• **What is being asked**
In the entries below, find the line with "Pt 1.253 2.86 8.52" and the line with "One point defect at a time was put into Bi2O2Se: Se". Reproduce those two lines and every line between them exactly, and nothing more.

• **Information**
Relaxed surfaces of SiMoGe (P4/nmm)

Miller indices refer to the conventional cell with roughly a = 3.3 Å, c = 8.0 Å. A slab's termination, or an adsorbate's site, needn't be the most stable one. Unless it was free, the lattice is the bulk crystal's, which may come from another functional.

A (001) slab (4 Ge, 4 Mo and 4 Si atoms), relaxed in r2SCAN:
12
Lattice="3.2589 0 0 0 3.2589 0 0 0 29.1291" pbc="T T F"
Ge 0.815 0.815 7.296
Mo 2.444 2.444 8.648
Si 0.815 0.815 9.89
Si 2.444 2.444 11.181
Mo 0.815 0.815 12.482
Ge 2.444 2.444 13.806
Ge 0.815 0.815 15.323
Mo 2.444 2.444 16.647
Si 0.815 0.815 17.948
Si 2.444 2.444 19.239
Mo 0.815 0.815 20.481
Ge 2.444 2.444 21.833

A (001) slab with H added as an adsorbate (16 Ge, 1 H, 16 Mo and 16 Si atoms), relaxed in r2SCAN with the first 24 atoms held:
49
Lattice="6.5178 0 0 0 6.5178 0 0 0 29.1291" pbc="T T F"
Ge 0.815 0.815 6.046
Ge 4.074 0.815 6.046
Ge 0.815 4.074 6.046
Ge 4.074 4.074 6.046
Mo 2.444 2.444 7.398
Mo 5.703 2.444 7.398
Mo 2.444 5.703 7.398
Mo 5.703 5.703 7.398
Si 0.815 0.815 8.64
Si 4.074 0.815 8.64
Si 0.815 4.074 8.64
Si 4.074 4.074 8.64
Si 2.444 2.444 9.931
Si 5.703 2.444 9.931
Si 2.444 5.703 9.931
Si 5.703 5.703 9.931
Mo 0.815 0.815 11.232
Mo 4.074 0.815 11.232
Mo 0.815 4.074 11.232
Mo 4.074 4.074 11.232
Ge 2.444 2.444 12.556
Ge 5.703 2.444 12.556
Ge 2.444 5.703 12.556
Ge 5.703 5.703 12.556
Ge 0.814 0.814 14.071
Ge 4.074 0.814 14.071
Ge 0.814 4.074 14.071
Ge 4.074 4.074 14.071
Mo 2.444 2.444 15.383
Mo 5.703 2.444 15.399
Mo 2.444 5.703 15.399
Mo 5.703 5.703 15.405
Si 0.817 0.817 16.691
Si 4.071 0.817 16.691
Si 0.817 4.071 16.691
Si 4.071 4.071 16.691
Si 2.444 2.444 17.954
Si 5.703 2.444 18.002
Si 2.444 5.703 18.002
Si 5.703 5.703 17.982
Mo 0.824 0.824 19.233
Mo 4.065 0.824 19.233
Mo 0.824 4.065 19.233
Mo 4.065 4.065 19.233
Ge 5.703 5.703 20.546
Ge 2.444 2.444 20.591
Ge 5.703 2.444 20.619
Ge 2.444 5.703 20.619
H 2.444 2.444 22.132

A (001) slab with H added as an adsorbate (16 Ge, 1 H, 16 Mo and 16 Si atoms), relaxed in r2SCAN with the first 24 atoms held:
49
Lattice="6.5178 0 0 0 6.5178 0 0 0 29.1291" pbc="T T F"
Ge 0.815 0.815 6.046
Ge 4.074 0.815 6.046
Ge 0.815 4.074 6.046
Ge 4.074 4.074 6.046
Mo 2.444 2.444 7.398
Mo 5.703 2.444 7.398
Mo 2.444 5.703 7.398
Mo 5.703 5.703 7.398
Si 0.815 0.815 8.64
Si 4.074 0.815 8.64
Si 0.815 4.074 8.64
Si 4.074 4.074 8.64
Si 2.444 2.444 9.931
Si 5.703 2.444 9.931
Si 2.444 5.703 9.931
Si 5.703 5.703 9.931
Mo 0.815 0.815 11.232
Mo 4.074 0.815 11.232
Mo 0.815 4.074 11.232
Mo 4.074 4.074 11.232
Ge 2.444 2.444 12.556
Ge 5.703 2.444 12.556
Ge 2.444 5.703 12.556
Ge 5.703 5.703 12.556
Ge 0.815 0.815 14.069
Ge 4.074 0.815 14.075
Ge 0.815 4.074 14.075
Ge 4.074 4.074 14.074
Mo 2.443 2.443 15.395
Mo 5.705 2.443 15.395
Mo 2.443 5.705 15.395
Mo 5.705 5.705 15.395
Si 0.815 0.815 16.68
Si 4.074 0.815 16.706
Si 0.815 4.074 16.706
Si 4.074 4.074 16.7
Si 2.441 2.441 17.999
Si 5.706 2.441 17.999
Si 2.441 5.706 17.999
Si 5.706 5.706 17.999
Mo 0.815 0.815 19.249
Mo 4.074 4.074 19.175
Mo 4.074 0.815 19.283
Mo 0.815 4.074 19.283
Ge 2.446 2.446 20.604
Ge 5.701 2.446 20.604
Ge 2.446 5.701 20.604
Ge 5.701 5.701 20.604
H 0.815 0.815 21.017

A (001) slab with Cl added as an adsorbate (1 Cl, 16 Ge, 16 Mo and 16 Si atoms), relaxed in r2SCAN with the first 24 atoms held:
49
Lattice="6.5178 0 0 0 6.5178 0 0 0 29.1291" pbc="T T F"
Ge 0.815 0.815 6.046
Ge 4.074 0.815 6.046
Ge 0.815 4.074 6.046
Ge 4.074 4.074 6.046
Mo 2.444 2.444 7.398
Mo 5.703 2.444 7.398
Mo 2.444 5.703 7.398
Mo 5.703 5.703 7.398
Si 0.815 0.815 8.64
Si 4.074 0.815 8.64
Si 0.815 4.074 8.64
Si 4.074 4.074 8.64
Si 2.444 2.444 9.931
Si 5.703 2.444 9.931
Si 2.444 5.703 9.931
Si 5.703 5.703 9.931
Mo 0.815 0.815 11.232
Mo 4.074 0.815 11.232
Mo 0.815 4.074 11.232
Mo 4.074 4.074 11.232
Ge 2.444 2.444 12.556
Ge 5.703 2.444 12.556
Ge 2.444 5.703 12.556
Ge 5.703 5.703 12.556
Ge 0.814 0.814 14.071
Ge 4.074 0.814 14.071
Ge 0.814 4.074 14.071
Ge 4.074 4.074 14.071
Mo 2.444 2.444 15.385
Mo 5.703 2.444 15.399
Mo 2.444 5.703 15.399
Mo 5.703 5.703 15.403
Si 0.815 0.815 16.693
Si 4.073 0.815 16.693
Si 0.815 4.073 16.693
Si 4.073 4.073 16.693
Si 2.444 2.444 17.941
Si 5.703 2.444 18.016
Si 2.444 5.703 18.016
Si 5.703 5.703 17.977
Mo 0.821 0.821 19.233
Mo 4.067 0.821 19.233
Mo 0.821 4.067 19.233
Mo 4.067 4.067 19.233
Ge 5.703 5.703 20.525
Ge 2.444 2.444 20.564
Ge 5.703 2.444 20.663
Ge 2.444 5.703 20.663
Cl 2.444 2.444 22.771

Relaxed structures: Fm-3m Pt(100) on P4/nmm PrOBr(001)

2 cells of Pt(100) on 1 of PrOBr(001), with [010] along [100]; the film is strained by +4.2% and +4.2% in the plane and −7.3% along its normal. The learned potential PET-MAD placed the film on the substrate, for up to three pairs of terminations. DFT then relaxed up to 6 Å on each side of the interface, with the rest of the substrate held and the rest of the film rigid, and the same atoms of each slab alone.

The interface (Br6O6Pr6Pt12), relaxed in r2SCAN+rVV10:
30
Lattice="4.1023 0 0 0 4.1023 0 0 0 44.8" pbc="T T F"
Br 2.051 0.002 6.578
Pr 0.004 2.05 8.181
O 0.007 0.002 9.396
O 2.056 2.052 9.395
Pr 2.051 0.002 10.614
Br 0 2.051 12.123
Br 2.051 0 14.136
Pr 0 2.051 15.627
O 0 0 16.813
O 2.051 2.051 16.813
Pr 2.051 0 17.998
Br 0 2.051 19.49
Br 2.051 0 21.503
Pr 4.101 2.054 23.004
O 0.002 0.005 24.201
O 2.048 2.052 24.201
Pr 2.056 4.1 25.398
Br 0.003 2.052 26.8
Pt 3.238 2.927 29.046
Pt 1.304 0.756 29.113
Pt 3.316 0.784 30.901
Pt 1.277 2.847 30.901
Pt 1.268 0.792 32.694
Pt 3.328 2.834 32.713
Pt 3.322 0.788 34.509
Pt 1.271 2.84 34.509
Pt 1.274 0.789 36.334
Pt 3.325 2.84 36.334
Pt 3.326 0.79 38.109
Pt 1.275 2.841 38.109

The strained slab of Fm-3m Pt(100) alone (Pt12), relaxed in r2SCAN+rVV10:
12
Lattice="4.1023 0 0 0 4.1023 0 0 0 22.4" pbc="T T F"
Pt 1.253 0.808 6.758
Pt 3.304 2.86 6.758
Pt 3.304 0.808 8.52
Pt 1.253 2.86 8.52
Pt 1.253 0.808 10.312
Pt 3.304 2.859 10.312
Pt 3.304 0.808 12.116
Pt 1.253 2.859 12.116
Pt 1.255 0.808 13.941
Pt 3.307 2.86 13.941
Pt 3.307 0.81 15.716
Pt 1.256 2.861 15.716
Relaxed structures: Bi2O2Se

One point defect at a time was put into Bi2O2Se: Se vacancy; Bi vacancy; Li interstitial. The perfect cell has 25 atoms. Its lattice was held, and the atoms relaxed.

A neutral Li interstitial in Bi2O2Se (I4/mmm), 25-atom cell, relaxed in PBE (Quantum ESPRESSO):
{"group": "I4", "cell": {"a": 8.776, "c": 12.394}, "sites": [["Bi", "2a", 0, 0, 0.6172], ["Bi", "2a", 0, 0, 0.8673], ["Bi", "8c", 0.1027, 0.6973, 0.3429], ["Bi", "8c", 0.1105, 0.6914, 0.0485], ["Li", "2a", 0, 0, 0.407], ["O", "4b", 0, 0.5, 0.4462], ["O", "8c", 0.0996, 0.2066, 0.9525], ["O", "8c", 0.0998, 0.2028, 0.4362], ["Se", "2a", 0, 0, 0.1997], ["Se", "8c", 0.0993, 0.7001, 0.6928]]}

Relaxed structures: Fm-3m GeTe(111) on R3m Sb2TeSe2(0001)

2 cells of GeTe(111) on 2 of Sb2TeSe2(0001), with [10-1] along [1-210]; the film is strained by −2.1% and −2.1% in the plane and +2.1% along its normal. The learned potential PET-MAD placed the film on the substrate, for up to three pairs of terminations. DFT then relaxed up to 6 Å on each side of the interface, with the rest of the substrate held and the rest of the film rigid, and the same atoms of each slab alone.

The interface (14 Ge, 12 Sb, 12 Se and 20 Te atoms), relaxed in r2SCAN+rVV10:
58
Lattice="4.1135 0 0 0 7.1247 0 0 0 67.2" pbc="T T F"
Se 0.005 2.375 7.075
Se 2.062 5.937 7.075
Sb 0.002 -0.001 8.571
Sb 2.059 3.562 8.571
Se 2.062 1.19 10.401
Se 0.006 4.752 10.401
Sb 0 2.375 12.25
Sb 2.057 5.937 12.25
Te 0 0 14.02
Te 2.057 3.562 14.02
Se 2.057 1.188 17.008
Se 0 4.75 17.008
Sb 0 2.375 18.515
Sb 2.057 5.937 18.515
Se 0 0 20.321
Se 2.057 3.562 20.321
Sb 2.057 1.188 22.169
Sb 0 4.75 22.169
Te 0 2.375 23.938
Te 2.057 5.937 23.938
Se 0 0 26.927
Se 2.057 3.562 26.927
Sb 2.057 1.188 28.433
Sb 0 4.75 28.433
Se 4.113 2.358 30.281
Se 2.056 5.928 30.266
Sb 4.112 7.115 32.074
Sb 2.055 3.551 32.176
Te 2.055 1.147 33.911
Te 4.112 4.761 33.929
Ge 4.113 2.284 36.091
Te 4.113 7.02 37.413
Te 2.056 3.574 37.462
Ge 2.056 1.058 38.983
Ge 4.113 4.629 39.449
Te 4.113 2.297 41.002
Te 2.056 5.895 40.957
Ge 2.056 3.467 42.713
Ge 4.113 7.029 42.713
Te 2.056 1.092 44.465
Te 4.113 4.655 44.465
Ge 4.113 2.28 46.218
Ge 2.056 5.842 46.218
Te 2.056 3.467 47.969
Te 4.113 7.029 47.969
Ge 2.056 1.092 49.721
Ge 4.113 4.655 49.721
Te 4.113 2.28 51.474
Te 2.056 5.842 51.474
Ge 2.056 3.467 53.226
Ge 4.113 7.029 53.226
Te 0.001 4.622 54.938
Te 2.056 1.063 55.034
Ge 4.112 2.338 56.527
Ge 2.056 5.872 57.007
Te 2.059 3.404 58.603
Te 0.005 6.986 58.568
Ge 0.002 4.642 59.998

The strained slab of Fm-3m GeTe(111) alone (14 Ge and 14 Te atoms), relaxed in r2SCAN+rVV10:
28
Lattice="4.1135 0 0 0 7.1247 0 0 0 38.4" pbc="T T F"
Ge 4.113 2.275 7.302
Te 2.056 3.55 8.649
Te 4.113 7.025 8.64
Ge 2.056 1.048 10.205
Ge 4.112 4.641 10.692
Te 4.113 2.295 12.224
Te 2.056 5.903 12.177
Ge 2.056 3.469 13.944
Ge 4.112 7.031 13.944
Te 2.056 1.094 15.696
Te 4.112 4.656 15.696
Ge 4.112 2.281 17.448
Ge 2.056 5.843 17.448
Te 2.056 3.469 19.2
Te 4.112 7.031 19.2
Ge 2.056 1.094 20.952
Ge 4.112 4.656 20.952
Te 4.112 2.281 22.704
Te 2.056 5.843 22.704
Ge 2.056 3.469 24.456
Ge 4.112 7.031 24.456
Te 0 4.624 26.168
Te 2.056 1.065 26.264
Ge 4.111 2.34 27.757
Ge 2.056 5.873 28.237
Te 2.059 3.405 29.833
Te 0.004 6.987 29.798
Ge 0.001 4.644 31.228
Relaxed structures: V2O3

In V2O3, one V atom in 16 was replaced by Ti, Co or Sn. All runs used one cell of 40 atoms, in which the atoms and the lattice relaxed.

V2O3 (R-3c), spin-polarized, relaxed in PBEsol:
{"group": "R-3c", "cell": {"a": 4.775, "c": 14.228}, "sites": [["O", "18e", 0, 0.3257, 0.75], ["V", "12c", 0, 0, 0.1602]]}

Ti substituting for V in V2O3 (R-3c), 1 in 16, spin-polarized, relaxed in PBEsol:
{"group": "R3", "cell": {"a": 9.586, "c": 14.217}, "sites": [["O", "9b", 0.0003, 0.1626, 0.2513], ["O", "9b", 0.0005, 0.3375, 0.7504], ["O", "9b", 0.0028, 0.8392, 0.7486], ["O", "9b", 0.005, 0.6704, 0.5835], ["O", "9b", 0.0051, 0.8351, 0.0843], ["O", "9b", 0.0075, 0.1754, 0.5824], ["O", "9b", 0.1657, 0.6707, 0.0841], ["O", "9b", 0.1668, 0.4982, 0.5825], ["Ti", "3a", 0, 0, 0.6555], ["V", "3a", 0, 0, 0.162], ["V", "3a", 0, 0, 0.3415], ["V", "3a", 0, 0, 0.8393], ["V", "9b", 0.0021, 0.5021, 0.8401], ["V", "9b", 0.1665, 0.3335, 0.9941], ["V", "9b", 0.1676, 0.83, 0.4928], ["V", "9b", 0.1697, 0.34, 0.6732]]}

Co substituting for V in V2O3 (R-3c), 1 in 16, spin-polarized, relaxed in PBEsol:
{"group": "R3", "cell": {"a": 9.563, "c": 14.149}, "sites": [["Co", "3a", 0, 0, 0.4087], ["O", "9b", 0.0006, 0.1633, 0.9995], ["O", "9b", 0.0011, 0.6639, 0.001], ["O", "9b", 0.0033, 0.8359, 0.502], ["O", "9b", 0.004, 0.8339, 0.8331], ["O", "9b", 0.0047, 0.3345, 0.8334], ["O", "9b", 0.005, 0.1765, 0.3328], ["O", "9b", 0.1668, 0.6706, 0.8329], ["O", "9b", 0.1679, 0.4969, 0.3326], ["V", "3a", 0, 0, 0.0894], ["V", "3a", 0, 0, 0.588], ["V", "3a", 0, 0, 0.9098], ["V", "9b", 0.0005, 0.4993, 0.4101], ["V", "9b", 0.1655, 0.8313, 0.2427], ["V", "9b", 0.1663, 0.3338, 0.4233], ["V", "9b", 0.1683, 0.8316, 0.9246]]}

Co substituting for V in V2O3 (R-3c), 1 in 16, spin-polarized, relaxed in r2SCAN (doubtful):
{"group": "R3", "cell": {"a": 9.913, "c": 13.965}, "sites": [["Co", "3a", 0, 0, 0.6546], ["O", "9b", 0.0011, 0.8391, 0.753], ["O", "9b", 0.0016, 0.344, 0.7488], ["O", "9b", 0.0025, 0.6569, 0.25], ["O", "9b", 0.011, 0.8323, 0.0833], ["O", "9b", 0.0114, 0.1837, 0.5821], ["O", "9b", 0.1565, 0.0007, 0.2506], ["O", "9b", 0.1662, 0.6773, 0.0848], ["O", "9b", 0.1672, 0.4924, 0.5826], ["V", "3a", 0, 0, 0.1524], ["V", "3a", 0, 0, 0.3481], ["V", "3a", 0, 0, 0.8417], ["V", "9b", 0.0012, 0.5017, 0.6522], ["V", "9b", 0.0026, 0.5019, 0.3463], ["V", "9b", 0.1639, 0.3356, 0.1821], ["V", "9b", 0.166, 0.3369, 0.4854]]}

Sn substituting for V in V2O3 (R-3c), 1 in 16, spin-polarized, relaxed in PBEsol (doubtful):
{"group": "R3", "cell": {"a": 9.676, "c": 14.238}, "sites": [["O", "9b", 0.0008, 0.1661, 0.9154], ["O", "9b", 0.0015, 0.3396, 0.7513], ["O", "9b", 0.0047, 0.8373, 0.0854], ["O", "9b", 0.0089, 0.6719, 0.5835], ["O", "9b", 0.0093, 0.1891, 0.5807], ["O", "9b", 0.0121, 0.8457, 0.7456], ["O", "9b", 0.1615, 0.0007, 0.254], ["O", "9b", 0.1628, 0.6713, 0.0856], ["Sn", "3a", 0, 0, 0.645], ["V", "3a", 0, 0, 0.1657], ["V", "3a", 0, 0, 0.345], ["V", "3a", 0, 0, 0.8411], ["V", "9b", 0.0096, 0.5077, 0.8408], ["V", "9b", 0.1661, 0.8327, 0.995], ["V", "9b", 0.1697, 0.8243, 0.4902], ["V", "9b", 0.1733, 0.3534, 0.6737]]}

Relaxed structures: Im-3m Na(100) on Pm-3m NdHg(110)

6 cells of Na(100) on 5 of NdHg(110), with [02-1] along [1-1-2]; the film is strained by +1.6% and −4.2% in the plane and +2.4% along its normal. The learned potential PET-MAD placed the film on the substrate, for up to three pairs of terminations. DFT then relaxed up to 6 Å on each side of the interface, with the rest of the substrate held and the rest of the film rigid, and the same atoms of each slab alone.

The interface (Hg25Na36Nd25), relaxed in r2SCAN+rVV10:
86
Lattice="-7.6001 5.3741 0 -3.8 -10.7481 0 0 0 38.4" pbc="T T F"
Nd -7.604 -5.392 6.978
Nd -3.804 -5.392 6.978
Nd -7.604 -0.018 6.978
Nd -3.804 -0.018 6.978
Nd -7.604 5.356 6.978
Hg -5.704 -8.079 7.223
Hg -9.504 -2.704 7.223
Hg -5.704 -2.704 7.223
Hg -1.904 -2.704 7.223
Hg -5.704 2.67 7.223
Hg -9.491 -5.376 9.674
Hg -5.691 -5.376 9.674
Hg -9.491 -0.002 9.674
Hg -5.691 -0.002 9.674
Hg -1.891 -0.002 9.674
Nd -3.799 -8.067 9.958
Nd -7.599 -2.693 9.958
Nd -3.799 -2.693 9.958
Nd -7.599 2.682 9.958
Nd -3.799 2.682 9.958
Hg -5.7 -8.061 12.683
Nd -7.6 -5.374 12.683
Nd -3.8 -5.374 12.683
Hg -9.5 -2.687 12.683
Hg -5.7 -2.687 12.683
Hg -1.9 -2.687 12.683
Nd -7.6 0 12.683
Nd -3.8 0 12.683
Nd 0 0 12.683
Hg -5.7 2.687 12.683
Hg -9.511 -5.352 15.31
Hg -5.682 -5.358 15.344
Nd -7.596 -2.673 15.349
Nd -3.804 -2.682 15.306
Hg -9.481 0.015 15.349
Hg -5.733 0.004 15.329
Hg -1.897 0 15.323
Nd -7.599 -8.052 15.394
Nd -3.824 -8.046 15.369
Nd -7.578 2.697 15.37
Nd -3.819 -10.733 17.95
Nd -7.591 -5.381 17.914
Hg -1.978 -2.65 17.946
Nd -3.856 0.031 17.92
Nd -3.744 -5.372 17.989
Hg -9.461 -2.678 17.977
Hg -5.652 -2.7 17.992
Nd -7.603 0.043 18.034
Hg -5.677 -8.025 18.197
Hg -5.73 2.705 18.15
Na -7.377 -2.692 20.539
Na -8.265 2.911 20.643
Na -3.114 -8.532 20.76
Na -3.985 -2.498 20.838
Na -2.521 1.194 20.932
Na -8.895 -6.816 20.996
Na -5.513 -5.867 21.035
Na -5.897 0.566 21.679
Na -9.557 -0.173 21.955
Na -0.222 -0.187 23.259
Na -7.909 -4.479 23.423
Na -5.987 -7.72 23.747
Na -4.577 -4.518 24.521
Na -3.49 -0.184 24.511
Na -6.941 -1.303 24.698
Na -8.745 2.028 24.714
Na -10.458 -2.724 24.847
Na -5.336 3.336 24.779
Na -5.946 -7.717 27.163
Na -2.146 -5.926 27.163
Na -7.846 -4.134 27.163
Na -4.046 -2.343 27.163
Na -0.246 -0.552 27.163
Na -5.946 1.24 27.163
Na -3.105 -8.623 29.291
Na -8.805 -6.832 29.291
Na -5.005 -5.041 29.291
Na -1.205 -3.249 29.291
Na -6.905 -1.458 29.291
Na -3.105 0.333 29.291
Na -5.954 -7.725 31.449
Na -2.154 -5.934 31.449
Na -7.854 -4.142 31.449
Na -4.054 -2.351 31.449
Na -0.254 -0.56 31.449
Na -5.954 1.232 31.449

The strained slab of Im-3m Na(100) alone (Na36), relaxed in r2SCAN+rVV10:
36
Lattice="-7.6001 5.3741 0 -3.8 -10.7481 0 0 0 24" pbc="T T F"
Na -3.072 -8.625 6.636
Na -8.787 -6.846 6.642
Na -4.983 -5.059 6.628
Na -6.877 -1.461 6.637
Na -1.186 -3.264 6.652
Na -3.075 0.335 6.652
Na -2.135 -5.945 8.845
Na -7.828 -4.152 8.84
Na -4.048 -2.361 8.844
Na -0.233 -0.567 8.849
Na -5.937 -7.724 8.857
Na -5.936 1.219 8.861
Na -3.078 -8.632 10.965
Na -8.786 -6.832 10.966
Na -4.977 -5.042 10.97
Na -1.186 -3.254 10.959
Na -6.892 -1.467 10.964
Na -3.082 0.323 10.962
Na -5.929 -7.731 13.086
Na -2.129 -5.94 13.086
Na -7.829 -4.149 13.086
Na -4.029 -2.357 13.086
Na -0.229 -0.566 13.086
Na -5.929 1.225 13.086
Na -3.088 -8.637 15.213
Na -8.788 -6.846 15.213
Na -4.988 -5.055 15.213
Na -1.188 -3.264 15.213
Na -6.888 -1.472 15.213
Na -3.088 0.319 15.213
Na -5.937 -7.739 17.371
Na -2.137 -5.948 17.371
Na -7.837 -4.157 17.371
Na -4.037 -2.365 17.371
Na -0.237 -0.574 17.371
Na -5.937 1.217 17.371
Relaxed structures: W2SSeTe2

One point defect at a time was put into W2SSeTe2: Se-on-S antisite; W-on-Te antisite (site 2 of 2). The perfect cell has 24 atoms. Its lattice was held, and the atoms relaxed.

A neutral Se-on-S antisite in W2SSeTe2 (P3m1), 24-atom cell, relaxed in r2SCAN+rVV10 (VASP):
{"group": "P3m1", "cell": {"a": 6.758, "c": 13.567}, "sites": [["S", "3d", 0.1666, 0.3333, 0.6356], ["Se", "1c", "2/3", "1/3", 0.6245], ["Se", "1c", "2/3", "1/3", 0.8644], ["Se", "3d", 0.1663, 0.3327, 0.8676], ["Te", "1a", 0, 0, 0.114], ["Te", "1a", 0, 0, 0.3898], ["Te", "3d", 0.0006, 0.5003, 0.3893], ["Te", "3d", 0.5001, 0.0002, 0.1142], ["W", "1a", 0, 0, 0.7451], ["W", "1c", "2/3", "1/3", 0.2519], ["W", "3d", 0.0046, 0.5023, 0.745], ["W", "3d", 0.1664, 0.3328, 0.2517]]}

A neutral Se-on-S antisite in W2SSeTe2 (P3m1), 24-atom cell, relaxed in rev-vdW-DF2 (VASP):
{"group": "P3m1", "cell": {"a": 6.753, "c": 13.451}, "sites": [["S", "3d", 0.1667, 0.3333, 0.6338], ["Se", "1c", "2/3", "1/3", 0.6222], ["Se", "1c", "2/3", "1/3", 0.867], ["Se", "3d", 0.1663, 0.3326, 0.87], ["Te", "1a", 0, 0, 0.111], ["Te", "1a", 0, 0, 0.3924], ["Te", "3d", 0.0008, 0.5004, 0.3917], ["Te", "3d", 0.5001, 0.0002, 0.1114], ["W", "1a", 0, 0, 0.7451], ["W", "1c", "2/3", "1/3", 0.2517], ["W", "3d", 0.0045, 0.5023, 0.7451], ["W", "3d", 0.1663, 0.3326, 0.2514]]}

A neutral W-on-Te antisite (site 2 of 2) in W2SSeTe2 (P3m1), 24-atom cell, relaxed in r2SCAN+rVV10 (VASP):
{"group": "P3m1", "cell": {"a": 6.758, "c": 13.567}, "sites": [["S", "1c", "2/3", "1/3", 0.6355], ["S", "3d", 0.1673, 0.3346, 0.6357], ["Se", "1c", "2/3", "1/3", 0.8673], ["Se", "3d", 0.1655, 0.331, 0.8666], ["Te", "1a", 0, 0, 0.4006], ["Te", "3d", 0.5002, 0.0004, 0.3885], ["Te", "3d", 0.5004, 0.0008, 0.1112], ["W", "1a", 0, 0, 0.1232], ["W", "1a", 0, 0, 0.7437], ["W", "1c", "2/3", "1/3", 0.2497], ["W", "3d", 0.1536, 0.3072, 0.246], ["W", "3d", 0.5007, 0.0013, 0.7453]]}

A neutral W-on-Te antisite (site 2 of 2) in W2SSeTe2 (P3m1), 24-atom cell, relaxed in rev-vdW-DF2 (VASP):
{"group": "P3m1", "cell": {"a": 6.753, "c": 13.451}, "sites": [["S", "1c", "2/3", "1/3", 0.6331], ["S", "3d", 0.1674, 0.3348, 0.6335], ["Se", "1c", "2/3", "1/3", 0.8699], ["Se", "3d", 0.1654, 0.3308, 0.8689], ["Te", "1a", 0, 0, 0.4025], ["Te", "3d", 0.5002, 0.0005, 0.3916], ["Te", "3d", 0.5007, 0.0014, 0.1083], ["W", "1a", 0, 0, 0.121], ["W", "1a", 0, 0, 0.7433], ["W", "1c", "2/3", "1/3", 0.2497], ["W", "3d", 0.1546, 0.3092, 0.2462], ["W", "3d", 0.501, 0.0019, 0.745]]}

• **Task output**
Pt 1.253 2.86 8.52
Pt 1.253 0.808 10.312
Pt 3.304 2.859 10.312
Pt 3.304 0.808 12.116
Pt 1.253 2.859 12.116
Pt 1.255 0.808 13.941
Pt 3.307 2.86 13.941
Pt 3.307 0.81 15.716
Pt 1.256 2.861 15.716
Relaxed structures: Bi2O2Se

One point defect at a time was put into Bi2O2Se: Se vacancy; Bi vacancy; Li interstitial. The perfect cell has 25 atoms. Its lattice was held, and the atoms relaxed.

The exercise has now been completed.